Shiny metal is very poor at emitting heat. If you have an infrared thermometer, you have to put a piece of masking tape or similar on the shiny metal, to read the temperature of the object (the tape will come to the surface temp. of the metal by conduction quickly).

Whether the black stuff on the flashlight was high or low emissivity, you only can tell by using an IR thermometer to compare.

(similarly some black roof shingles don't emit infrared well, and some white ones do -- emissivity (emitting heat) isn't the same as reflectivity)

Look at any cartoon raygun and you'll see how a flashlight should be designed to get rid of waste heat.

I'm hoping we see these kinds of cooling hardware start to be modified for flashlight use.
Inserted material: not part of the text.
Simulation summary

We ran PBEsol on the yttrium silver selenide YAgSe2 (C2/m) and found that its ε_∞ (isotropic average) is 8.684 and its direction-averaged n(0) is 2.947. When CsRbBr2 (P-6m2) is calculated with r2SCAN+D3(BJ), the ε_∞ (isotropic average) is 2.446, the direction-averaged n(0) is 1.564 and the Δn (n_e − n_o) is 0.031. We ran PBEsol on the magnesium cadmium zinc selenide MgCd2Zn3Se6 (P3m1) (fixed MgCd2Zn3S6 cell) (remark: doubtful) and found that its ε_∞ (isotropic average) is 6.973 and its direction-averaged n(0) is 2.641. When alpha-Ga2O3 (R-3c) (-3.6% biaxial strain in the (10-10) plane, other dimensions held) is calculated with r2SCAN+D3(BJ)-ATM, the ε_∞ (isotropic average) is 3.838 and the direction-averaged n(0) is 1.959. Experiment gives Ga2O3 (R-3c) a refractive index of 2.01 (film, 269 nm, at 633 nm, spectroscopic ellipsometry). Experiment gives unstrained Ga2O3 (α, corundum, R-3c) an electronic permittivity of 3.69. When orthorhombic CaTiO3 (Pnma) is calculated with r2SCAN, the ε_∞ (isotropic average) is 5.641 and the direction-averaged n(0) is 2.375. Experimentally, CaTiO3 (Pnma) has an electronic permittivity of 6 (square of refractive index) and a refractive index of 2.34 (perovskite, at 589 nm). When Mg4SiGeO8 (F-43m) is calculated with HLE16, the ε_∞ (isotropic average) is 2.795, the direction-averaged n(0) is 1.672 and the Δn (n_e − n_o) is 0.000. We ran PBEsol on the silver copper vanadium telluride Ag2CuVTe4 (P-42m) (remark: doubtful) and found that its ε_∞ (isotropic average) is 10.40, its isotropic average of the lattice thermal conductivity tensor at 300 K is 2.943 W/(m·K), its phonon thermal conductivity perpendicular to the c-axis at 300 K is 2.646 W/(m·K), its c-axis component of the lattice thermal conductivity tensor at 300 K is 3.539 W/(m·K), its mean phonon thermal conductivity κ_ph at 300 K, excluding phonon-isotope scattering is 2.965 W/(m·K) and its direction-averaged n(0) is 3.225. We ran r2SCAN+D4 on NaZn2AlSe3S (Cm) and found that its ε_∞ (isotropic average) is 5.175 and its direction-averaged n(0) is 2.275. We ran r2SCAN on RbKBaSrBr6 (R3) (on the lattice of RbKBaSrI6) and found that its ε_∞ (isotropic average) is 2.292, its direction-averaged n(0) is 1.514 and its Δn (n_e − n_o) is 0.001. When the cesium magnesium bromide Cs2MgBr4 (I4/mmm) is calculated with r2SCAN+D3(BJ)-ATM, the ε_∞ (isotropic average) is 2.846, the direction-averaged n(0) is 1.687 and the Δn (n_e − n_o) is -0.018. When Sc2S2Te (Immm) (+1.5% equibiaxial strain in (100)) is calculated with PBEsol (remark: doubtful), the ε_∞ (isotropic average) is 10.80 and the direction-averaged n(0) is 3.287. When Mg3GeC2N6 (C2/m) is calculated with PBEsol, the ε_∞ (isotropic average) is 4.139 and the direction-averaged n(0) is 2.034. We ran r2SCAN+D3(BJ)-ATM on Li2YScSe4 (P2/m) and found that its ε_∞ (isotropic average) is 6.639 and its direction-averaged n(0) is 2.577. We ran r2SCAN+D4 on In3BiSb4O12 (P1) and found that its ε_∞ (isotropic average) is 4.279 and its direction-averaged n(0) is 2.069. When ScBi3S6 (R-3) is calculated with PBEsol, the ε_∞ (isotropic average) is 11.18, the direction-averaged n(0) is 3.344 and the Δn (n_e − n_o) is -0.215. We ran LDA on the tantalum niobium cobalt germanide Ta3NbCo4Ge4 (P-43m) and found that its ε_∞ (isotropic average) is 20.39, its direction-averaged n(0) is 4.516 and its Δn (n_e − n_o) is 0.000. We ran PBEsol on the Li-Zr-Pt-Ga compound LiZrPtGa (F-43m) and found that its ε_∞ (isotropic average) is 17.61, its direction-averaged n(0) is 4.197 and its Δn (n_e − n_o) is 0.000. We ran PBEsol on the sodium indium gallium bromide NaIn2GaBr4 (P2/m) (remark: doubtful) and found that its ε_∞ (isotropic average) is 6.046 and its direction-averaged n(0) is 2.459. We ran PBEsol on Zn2InPN4 (Pmn2_1) and found that its ε_∞ (isotropic average) is 5.917 and its direction-averaged n(0) is 2.433. We ran r2SCAN+D3(BJ) on Ca2SiGeO6 (Fm-3m) and found that its ε_∞ (isotropic average) is 3.696, its direction-averaged n(0) is 1.923 and its Δn (n_e − n_o) is 0.000. When NaAg3Cl3Br (P4/mmm) is calculated with r2SCAN+D3(BJ)-ATM, the ε_∞ (isotropic average) is 4.163 and the direction-averaged n(0) is 2.040. When Ba2Sb2O7 (Imma) is calculated with r2SCAN, the ε_∞ (isotropic average) is 3.983 and the direction-averaged n(0) is 1.996. We ran PBEsol on rutile titanium(IV) oxide (P4_2/mnm) (under +5.4% shear between [110] and [001]) and found that its ε_∞ (isotropic average) is 7.917 and its direction-averaged n(0) is 2.814. When unstrained TiO2 (P42/mnm) is measured, the electronic permittivity is 6.34 (average over crystal directions). When unstrained TiO2 (rutile, P42/mnm) is measured, the refractive index is 2.6 (single crystal, at 1000 nm). When Y2SiC2N6 (C2/m) is calculated with PBEsol, the ε_∞ (isotropic average) is 5.166 and the direction-averaged n(0) is 2.273. We ran PBEsol on tin(IV) oxide (SnO2) (Pbca) (remark: doubtful) and found that its ε_∞ (isotropic average) is 4.586 and its direction-averaged n(0) is 2.142. When SnO2 (P42/mnm) is measured, the refractive index is 2 (mean index). When SnO2 (rutile, P42/mnm) is measured, the electronic permittivity is 3.9. We ran r2SCAN+D3(BJ)-ATM on SrLaAsS (R3m) (remark: doubtful) and found that its ε_∞ (isotropic average) is 7.623 and its direction-averaged n(0) is 2.761. We ran PBEsol on CaMg2Sb2O8 (P-3) and found that its ε_∞ (isotropic average) is 3.070, its direction-averaged n(0) is 1.752 and its Δn (n_e − n_o) is 0.016. We ran r2SCAN+D3(BJ) on the silver hafnium niobium oxide AgHfNbO5 (C2/c) and found that its ε_∞ (isotropic average) is 3.984 and its direction-averaged n(0) is 1.996. We ran r2SCAN+D3(BJ)-ATM on bismuth orthoniobate (BiNbO4) (I4_1/a) and found that its ε_∞ (isotropic average) is 5.852, its direction-averaged n(0) is 2.419 and its Δn (n_e − n_o) is -0.130. When the copper scandium aluminum selenide Cu2ScAlSe4 (I-42m) is calculated with PBEsol (remark: doubtful), the ε_∞ (isotropic average) is 8.764 and the direction-averaged n(0) is 2.960. We ran PBEsol on Li2CdSiSeSTe2 (Cm) (remark: doubtful) and found that its ε_∞ (isotropic average) is 6.574 and its direction-averaged n(0) is 2.564. When MgCdZnTeO6 (R3) is calculated with PBEsol+U, the ε_∞ (isotropic average) is 4.129, the direction-averaged n(0) is 2.032 and the Δn (n_e − n_o) is -0.049.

http://www.diytrade.com/china/pd/7523520/5W_Spotlight.html

http://www.diytrade.com/china/pd/7512109/10W_Bulb_cooling_fins.html

(Notice most of these do look like shiny metal -- one would hope they're anodized or painted with a high emissivity coating. A coat of paint is all it takes, as long as the paint has a high emissivity. If they're polished bright and shiny for marketing purposes, they're as inefficient as they could possibly be!

(similarly some black roof shingles don't emit infrared well, and some white ones do -- emissivity (emitting heat) isn't the same as reflectivity)

Exactly the kind of stuff I was hoping to see. Things I didn't know. One thing I have been surprised to learn is how little total mass you need if the thermal path is very good. That is,1/8"of copper behind the leds and good solid contact with the emmissive surface is adequate for bike lights and dive lights where you have either good airflow or an ocean sized ambient. I often use 3/4"-1" copper caps with a second layer of copper added to increase thickness and found this sufficient when connected through the body of the light to more copper outside. I do not "fill up" the caps. They remain hollow. Pills made up of concentric cylinders of pipe I often make with extra layers more as a construction aid than need for mass. I look at the whole assembly and try to eliminate any bottlenecks. For hand held lights a larger mass is probably necessary as a buffer.

As more powerfull leds are produced(sst90 et al) the need for good heat sink design becomes more relevant. Cree is now producing higher voltage leds which run at correspondingly lower currents that should help here.